Now if Pete keeps his mouth shut, his perceived value will never rise, and his real value will never be utilized. Eventually someone else will come along, and have the same potential. I find it interesting that at the end of the movie, Beane gets offered all the money, and there is no mention of what happens to Pete. Presumably the sport gets overrun with analytics specialists (called sabereconomists in baseball), and their perceived value matches their real value at some point, which is probably in the order of $100k-$200k once the labor pool becomes saturated. Beane, having demonstrated his ability to use Pete effectively, is also going to see his value drop over time as others acquire the same skills.
Zynga games and baseball are very similar in that they are static. The rules for each are almost identical. Once you learn how to play baseball in one place, you probably know how to play it everywhere with little variation. The same is true of Zynga games, as each iteration is almost identical to the previous ones. While in both cases the application of economic methods revolutionized their success, their static nature made them easy to copy and this boost in success was short-lived.
Games in general, as opposed to Zynga games, are by nature a creative process, and the more creative and innovative a game is, the more customers will pay for it. Baseball owes its success, to some extent, by its lack of innovation. The game has changed little in the last 150 years. This makes it familiar and as such it is something an entire family can enjoy without much of a learning curve. The introduction of sabereconomics, as described in Moneyball, really just pointed out that the only thing that is not static in baseball is the players. So the game becomes more about who can arrange their players in the most effective configuration for the least amount of money.

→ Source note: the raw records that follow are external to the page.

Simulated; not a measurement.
{"formula": "Cu2CdSnS4", "space_group": "I-42m", "property": "point defect", "of": {"defect": "In on Cd's site"}, "method": {"name": "r²SCAN supercell at one k-point, searched from several starting structures in PBEsol, corrected for its size, and set against HSE06's band edges, with the energies of the states that are stable or nearly so from a larger supercell of 128 atoms", "program": "VASP 6.6.1, with our DFT code for the band edges and the permittivity, and pydefect 0.10.1 for the correction", "known_error": "Twenty donors' levels were 0.15 eV from measured ones on average, but the seven deeper than 0.1 eV were 0.4 off and the worst 1.4; formation energies were 0.5 eV off for Schottky and Frenkel pairs, nearly all in halides, and a like calculation of neutral oxygen vacancies was 0.8 eV off; those tests had no larger supercell."}, "notes": ["Charges from +1 to −1 were calculated, in a supercell of 48 atoms whose images lie 10.4 Å apart. There, at one mean-value k-point, away from Γ, VASP relaxed nine defect structures with PBEsol, and then, with r²SCAN, the best at each charge that the defect held. A relaxation stops, often at its first step in the second functional, once it is predicted to gain under 4 meV more in the first or 8 meV in the second, and that gain is counted. One that runs out of steps may have up to 50 meV left. The size correction (after Kumagai and Oba) uses a static permittivity of 11.6 to 11.7 by axis, from our DFT code's perturbation theory with r²SCAN. That functional gives this crystal a direct gap of only 0.29 eV, so the permittivity is a rough one, from a coarse k-mesh that avoids the points of high symmetry.", "Only the nearest neighbours are listed, so longer bonds may be left out.", "The remaining notes are on the crystal's structure and ground state.", "r²SCAN puts Cu's and Ag's filled d levels too high, so such a compound's gap is typically 0.6 to 1.1 eV too narrow, and can close."], "caution": "Some of these results are doubtful; see the notes after them.", "structure": {"cell": {"a": 5.582, "c": 10.882}, "sites": [["Cu", "4d", 0, 0.5, 0.25], ["Cd", "2a", 0, 0, 0], ["Sn", "2b", 0, 0, 0.5], ["S", "8i", 0.2416, 0.2416, 0.3603]], "relaxed_in": "r²SCAN", "starting_structure": "a calculated one from the Materials Project"}, "values": {"host_band_gap_eV": 1.06, "stable_charges": [1, 0], "transition_levels": [{"charges": "+1/0", "above_valence_band_eV": 1.05, "below_conduction_band_eV": 0.01, "kind": "shallow donor"}], "formation_energy_with_fermi_level_at_valence_band_top_eV": {"+1": -0.35, "0": 0.71}, "formation_energy_with_fermi_level_in_mid_gap_eV": 0.19, "growth_for_these_energies": {"favours_the_defect": "most", "chemical_potentials_from_elements_at_0_K_eV": {"In": -1.22, "Cd": -1.11}, "in_equilibrium_with": ["the phases into which the crystal would decompose, in its place", "solid SnS from the Materials Project", "solid Cu₃SnS₄ from Alexandria", "solid CuInS₂ from the Materials Project"]}}, "ground_state": {"method": "r²SCAN", "program": "our DFT code", "energy_above_hull_meV_per_atom": 6, "magnetic_order": "none"}, "notes_on_the_results": {"notes": ["Aligned by the mean electrostatic potential, HSE06's valence-band top lies 0.64 eV below r²SCAN's, and its conduction-band bottom 0.13 eV above r²SCAN's, whose gap is 0.30 eV with the supercell's settings. These values leave out spin–orbit coupling, which narrows the ground state's gap by 0.03 eV. Unless it is said below, a deep level stays put while those edges move, so its depth changes by that edge's shift.", "With r²SCAN, VASP also relaxed the states that are stable or nearly so in a larger supercell, of 128 atoms whose images lie 15.6 Å apart, and corrected them likewise. That changed their energies by 0.00 eV at +1. The results include those changes, while the structures and any other state's energy are the first cell's. Counting from the valence-band top, the first cell alone gave (+1/0) shallow, about 0.012 eV from the conduction-band bottom by a hydrogen-like model.", "The level (+1/0) is shallow: no deeper state of its electron was found by a search that began in PBEsol, and a hydrogen-like model with a calculated band mass of 0.12 free-electron masses binds it by roughly 0.012 eV.", "At a charge of +1, it has 4 S at 2.51 Å, where Cd had 4 S at 2.54 Å.", "These energies put the crystal 6 meV per atom above its competing phases of other formulas, which is within the functional's error, so it is taken as level with them, which narrows the chemical potentials' range or fixes them.", "At a charge of −1 the extra electrons spread widely from each of the search's usual starting structures that settled in PBEsol, whose conduction band lies too low. So four distorted starting structures were relaxed again at a k-point where that band lies 0.29 eV higher. The lowest structure that kept those electrons localised was relaxed in r²SCAN at the usual k-point, and kept them there too.", "With the Fermi level at the valence-band top, the formation energy is 2.72 eV at a charge of −1. By these runs that charge is never stable, and in a larger cell the defect may not keep it.", "With the Fermi level less than 0.35 eV above the valence-band top its energy is below zero, so it would form until it had pushed the Fermi level back."]}, "run_times": {"this_property": ["Our DFT code, HSE06 single point with band energies (8 atoms, 5×5×5 k-mesh, bands at 2 k-points): 56 s on 16 vCPUs (AMD EPYC).", "Our DFT code, r²SCAN single point with band energies (8 atoms, 147 k-points, bands at 4 k-points): 10 s on 4 vCPUs (AMD EPYC).", "Our DFT code, r²SCAN DFPT permittivity and Born charges with their ground state (8 atoms, 75 k-points): 9.0 min on 4 vCPUs (AMD EPYC).", "Our DFT code, r²SCAN DFPT Γ-point phonons with their ground state (8 atoms, 75 k-points): 8.0 min on 16 vCPUs (AMD EPYC).", "pydefect, finite-size charge corrections, 10 runs: 2 to 3 s each on 4 vCPUs, summing to 23 s.", "Its runs, timed or not, include those on the perfect crystal, and any on an element, but not those behind its hull of competing phases."]}}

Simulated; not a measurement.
{"formula": "LaPtZn2Al", "space_group": "Imm2", "property": "orbital make-up of the electronic states", "method": {"name": "r²SCAN, with Löwdin's projections of the states", "program": "our DFT code", "known_error": "In our tests on 61 crystals, our DFT code and VASP agreed within 0.05 eV on a centre and 1 point on a share nine times in ten, but another choice of orbitals often changes a share by 10 to 60% of itself, and typically moves a centre by 0.1 eV, or by 0.3 for an early metal's d and 0.7 for a metal's p."}, "notes": ["Our DFT code projects the states on free atoms' orbitals, made orthogonal by Löwdin's method, and our own script averages over energy, so counts and shares are approximate.", "A shell's centre is the mean energy of the middle 80% of its filled states, over all its element's atoms, and its marks are the means around their 10% and 90% points. Its count includes its share of the bonds, so a formally empty shell has one too.", "In our tests against measurement (in arXiv:1505.05245 and arXiv:2007.11150), r²SCAN put the d states of Zn and Cd 1.6 to 3.2 eV too high.", "Energies are from the Fermi level, and states are counted down to −12 eV, or −17 for La 5d, Zn 3d and Al 3p. A shell may have gaps between its marks, so its centre is a mean and needn't be a level. Weight in a distant band can pull a mark far out, and the centre too.", "Densities of states are of both spins, and are converged to about 5%, except beside narrow peaks and in dips. Those at the Fermi level are averaged over about 0.1 eV, so beside a steep edge they take in its tail.", "The rest of the states lies in shells that aren't named, such as most elements' outer s, or in no orbital, as between the atoms. Most metals' empty p shells aren't projected on, so their neighbours' counts and shares take in part of that weight.", "The d shell of La is wide enough to take in part of the neighbours' states, so its weight in the filled states and at the Fermi level can be too high.", "The f shell of La is empty in the free atom, so its count is mixed in from other states, and its weight in the filled states and at the Fermi level depends much on the projection.", "These states are calculated without spin–orbit coupling, which would split Pt 5d."], "structure": {"cell": {"a": 4.104, "b": 4.312, "c": 11.087}, "sites": [["La", "2a", 0, 0, 0], ["Pt", "2a", 0, 0, 0.3819], ["Zn", "2a", 0, 0, 0.6129], ["Zn", "2b", 0, 0.5, 0.2494], ["Al", "2b", 0, 0.5, 0.7516]], "relaxed_in": "r²SCAN", "starting_structure": "a calculated one from the Alexandria database"}, "values": {"filled_shells": {"La 5d": {"electrons_per_atom": 2.3, "centre_eV": -2.43, "lower_mark_eV": -6.2, "upper_mark_eV": -0.2}, "La 4f": {"electrons_per_atom": 0.2, "centre_eV": -1.74, "lower_mark_eV": -4.8, "upper_mark_eV": -0.2}, "Pt 5d": {"electrons_per_atom": 9.1, "centre_eV": -3.58, "lower_mark_eV": -5.0, "upper_mark_eV": -2.2}, "Zn 3d": {"electrons_per_atom": 9.9, "centre_eV": -7.4, "lower_mark_eV": -7.7, "upper_mark_eV": -6.9}, "Al 3p": {"electrons_per_atom": 2.6, "centre_eV": -3.0, "lower_mark_eV": -6.8, "upper_mark_eV": -0.4}}, "states_at_the_fermi_level_per_eV_per_atom": 0.59, "mean_states_per_eV_per_atom_in_ranges_from_the_fermi_level": {"−1.5 to 0 eV": 0.49, "−0.3 to 0 eV": 0.61, "0 to 0.3 eV": 0.59, "0 to 1.5 eV": 0.45}, "shares_at_the_fermi_level_percent": {"La 5d": 34, "Al 3p": 22, "Pt 5d": 9, "La 4f": 4, "Zn 3d": 1, "the rest": 30}, "states_at_the_fermi_level_per_eV_per_atom_of_its_element": {"La 5d": 0.99, "La 4f": 0.12, "Pt 5d": 0.28, "Zn 3d": 0.013, "Al 3p": 0.65}}, "ground_state": {"method": "r²SCAN", "program": "our DFT code", "energy_above_hull_meV_per_atom": 58, "magnetic_order": "none"}, "notes_on_the_results": {"notes": ["Within 1.5 eV of the Fermi level the density of states, per eV and atom and averaged over about 0.1 eV, is highest (0.62) at −0.10 eV. It stays above half of that from −1.68 to +1.08 eV, which reaches beyond those 1.5 eV. Within 1.5 eV of the Fermi level it is lowest (0.21) at +1.30 eV."]}, "run_times": {"this_property": ["Our DFT code, r²SCAN single point with density of states (5 atoms, 9×9×9 k-mesh, 17×17×17 k-mesh for the density of states): 33 s on 16 vCPUs (AMD EPYC)."]}}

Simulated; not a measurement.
{"formula": "Zn2Fe(PO4)2", "space_group": "P-1", "property": "relaxed structure and formation energy", "method": {"name": "r²SCAN+U (U = 2.5 eV on Fe)", "program": "dft", "known_error": "On oxides and halides with a U in our tests, it missed measured formation enthalpies by 0.03 eV per atom and volumes by 1% on average. Its competing phases and elements may have used any of our builds. Put on one zero, their energies agreed within 0.13 meV per atom in nine of ten, but about one magnetic run in fifty ended in another state."}, "notes": ["A learned potential took the relaxation's first steps, and DFT finished it. No distortion of lower symmetry was looked for, except any that an order of spins or orbitals brings, so the crystal may be unstable against one.", "The hull is built from a list of measured and predicted phases of these elements, in the same method. Most of those were relaxed by a learned potential and then loosely by DFT, which in a few left the potential's cell as it was.", "The energies of the metals with a U, and of O₂, F₂ and Cl₂, each have a shift that is fitted to measured formation enthalpies.", "A label such as O1 counts that element's sites, in the structure's order.", "The crystal's structure is within 0.1 Å of space group P-3.", "The formation energy is relative to hcp Zn, Fe's fitted energy, black P (measured enthalpies usually start from red P or else from white P, which lies higher) and O₂'s fitted energy.", "Our list of phases has no other structure of this formula, so none was compared.", "In our tests on oxides, the gap in r²SCAN with a U missed measured ones by 0.5 eV on average, and was about as often too wide as too narrow.", "r²SCAN+U can choose the wrong magnetic order, or give one to a crystal that really has none.", "With a U, an order of the d orbitals can distort a crystal far more than it really does."], "caution": "Some of these results are doubtful; see the notes after them.", "values": {"formation_energy_eV_per_atom": -2.197, "energy_above_hull_meV_per_atom": 5, "band_gap_eV": 2.92, "gap_is_direct": false, "least_direct_gap_eV": 3.12, "density_g_per_cm3": 3.97, "volume_Å3_per_atom": 12.1, "magnetic_order": "ferromagnetic", "kind_of_order_is_decided_in_this_method": false, "net_moment_μB_per_formula_unit": 4.0, "dimensions_of_bonding": 3, "is_polar": false, "nearest_neighbours_Å": {"P–O": 1.5, "Zn–O": 1.88, "Fe–O": 2.15}, "neighbours": {"Zn": "4 O (1 at 1.88, 2 at 1.97 and 1 at 1.98 Å) [ZnO₄ tetrahedron, angles 106 to 113°]", "Fe": "6 O (2 at 2.15, 2 at 2.17 and 2 at 2.19 Å) [FeO₆ octahedron]", "P": "4 O (1 at 1.50, 2 at 1.55 and 1 at 1.56 Å)", "O1, O2 and O4": "1 P at 1.55 to 1.56 Å, 1 Zn at 1.97 to 1.98 Å and 1 Fe at 2.15 to 2.19 Å", "O3": "1 P at 1.50 Å and 1 Zn at 1.88 Å (P–O–Zn 179°)"}, "shortest_distances_of_other_pairs_Å": {"Zn–Fe": 3.5}, "lowest_mixture_of_other_formulas": [{"formula": "Zn3(PO4)2", "space_group": "C2/c", "share_of_atoms": 0.667, "formation_energy_eV_per_atom": -2.224, "structure_is_from": "the Materials Project"}, {"formula": "Fe3(PO4)2", "space_group": "P2_1/c", "share_of_atoms": 0.333, "formation_energy_eV_per_atom": -2.156, "structure_is_from": "the Materials Project"}], "energy_above_that_mixture_meV_per_atom": 5}, "structure": {"cell": {"a": 5.003, "b": 5.038, "c": 7.174, "alpha": 89.74, "beta": 89.59, "gamma": 60.46}, "sites": [["Zn", "2i", 0.3335, 0.3309, 0.7214], ["Fe", "1a", 0, 0, 0], ["P", "2i", 0.333, 0.3332, 0.2501], ["O", "2i", 0.0462, 0.3256, 0.1752], ["O", "2i", 0.327, 0.6257, 0.1753], ["O", "2i", 0.3335, 0.33, 0.459], ["O", "2i", 0.3732, 0.9501, 0.8259]], "relaxed_in": "r²SCAN+U (U = 2.5 eV on Fe)", "before_relaxation": {"source": "a calculated one, made by putting other elements into a structure from the Materials Project or the Crystallography Open Database and relaxing it with the learned potential PET-OMat", "space_group": "P-3", "cell": {"a": 5.085, "c": 7.314}, "sites": [["Zn", "2d", "1/3", "2/3", 0.2828], ["Fe", "1a", 0, 0, 0], ["P", "2d", "1/3", "2/3", 0.7504], ["O", "2d", "1/3", "2/3", 0.5438], ["O", "6g", 0.0476, 0.3738, 0.825]]}}, "notes_on_the_results": {"notes": ["Another state ties with parallel spins, which are shown by convention.", "The lowest orders that were compared lie within 1 meV per magnetic atom of each other, so in this method the crystal would order only below about 10 K, if at all, unless other pairs of spins couple more strongly.", "The crystal's relaxation began in space group P-3 with 13 atoms in the primitive cell, and didn't keep that symmetry.", "Through its 4 O, Zn shares corners with 3 Fe and 4 P. Through its 6 O, Fe shares corners with 6 Zn and 6 P. Through its 4 O, P shares corners with 4 Zn and 3 Fe.", "The magnetic order is undecided, since the lowest states are too close to rank with confidence.", "The gap depends on the order: in r²SCAN+U and on the same k-points, another state, with opposed spins and no net moment, has a gap that is 0.10 eV wider.", "Occupations of the d shells' natural orbitals, out of 1 for each spin, with U = 2.5 eV on Fe: Fe, majority 1.00 × 3, 0.99 × 2 and minority 0.99, 0.09, 0.07, 0.03, 0.02.", "The electrons with a U may settle in several states, and this is the lowest that a search found in this cell. The orbitals with a U have less symmetry than the starting structure, and the atoms were free to follow.", "The band gap runs from the top of the valence bands at the zone-boundary point k = (0.5, 0.5, 0) in the minority spin to the bottom of the conduction bands at Γ in the other. The least direct gap within one spin lies at Γ. Here k is in the reciprocal axes of the conventional cell."]}, "run_times": {"relaxation_and_ground_state": ["The learned potential PET-OMat, first guess at the structure, which DFT may not use (13 atoms): 8 s on 4 vCPUs (AMD EPYC).", "r²SCAN+U single point (13 atoms, 72 k-points, spin-polarised): 23 s on 4 vCPUs (AMD EPYC).", "r²SCAN+U search for the lowest filling of the orbitals, 3 runs (13 atoms, 18 k-points, spin-polarised, light settings): 18 s to 2.0 min each on 4 vCPUs (AMD EPYC), summing to 2.9 min.", "r²SCAN+U single point, 12 runs (13 atoms): from 10 s (75 k-points, light settings) to 59 s (72 k-points, spin-polarised) on 4 vCPUs (AMD EPYC), summing to 6.0 min.", "r²SCAN+U single point, 11 runs (spin-polarised): from 7 s (13 atoms, 80 k-points, light settings) to 40 s (26 atoms, 160 k-points) on 16 vCPUs (AMD EPYC), summing to 2.4 min.", "r²SCAN+U relaxation, 5 runs (13 atoms, spin-polarised): from 26 s (72 k-points, 6 steps) to 53 s (75 k-points, 8 steps) on 16 vCPUs (AMD EPYC), summing to 3.1 min.", "r²SCAN+U single point with band energies, 2 runs (13 atoms, 320 k-points, spin-polarised): 26 s (bands at 195 k-points) and 27 s (bands at 14 k-points) on 16 vCPUs (AMD EPYC).", "Together these used 2.3 vCPU-hours."]}}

For both Zynga and baseball, the introduction of economic methods to these games multiplied the profits, at least for a few years. Given the diversity of products in the interactive media industry, what if the same methods could be applied on a game by game basis, without forcing the game to conform to previous games? What if each game product could have its success multiplied without looking just like all the games that came before it? This would require the development of fundamental game economic principles that could be learned and then applied to any product without copying anything that had come before. This way every game studio could have a person trained this way to maximize the effectiveness of their product, or could at least share such a person with a few allied studios. Instead of “Pete” nodding or frowning every time you consider adding or cutting a player, your “GamerPete” could nod or frown every time you consider a design or feature, or at least advise you how not to screw it up. I realize that level of power would frighten most of you, as it did in Moneyball, but this could save/earn companies millions or even billions of dollars annually.
I’ve been calling this discipline applied virtual economics for the last few years but I think the field requires a new name. Something sexier. Baseball uses the term sabereconomics. What can we use?
[I’m still taking suggestions for a sexier name. Some months later I would get very serious about Moneyball, and I took the time to convert it to an economic model that could be applied to transform any industry. That paper is titled Moneyballification.]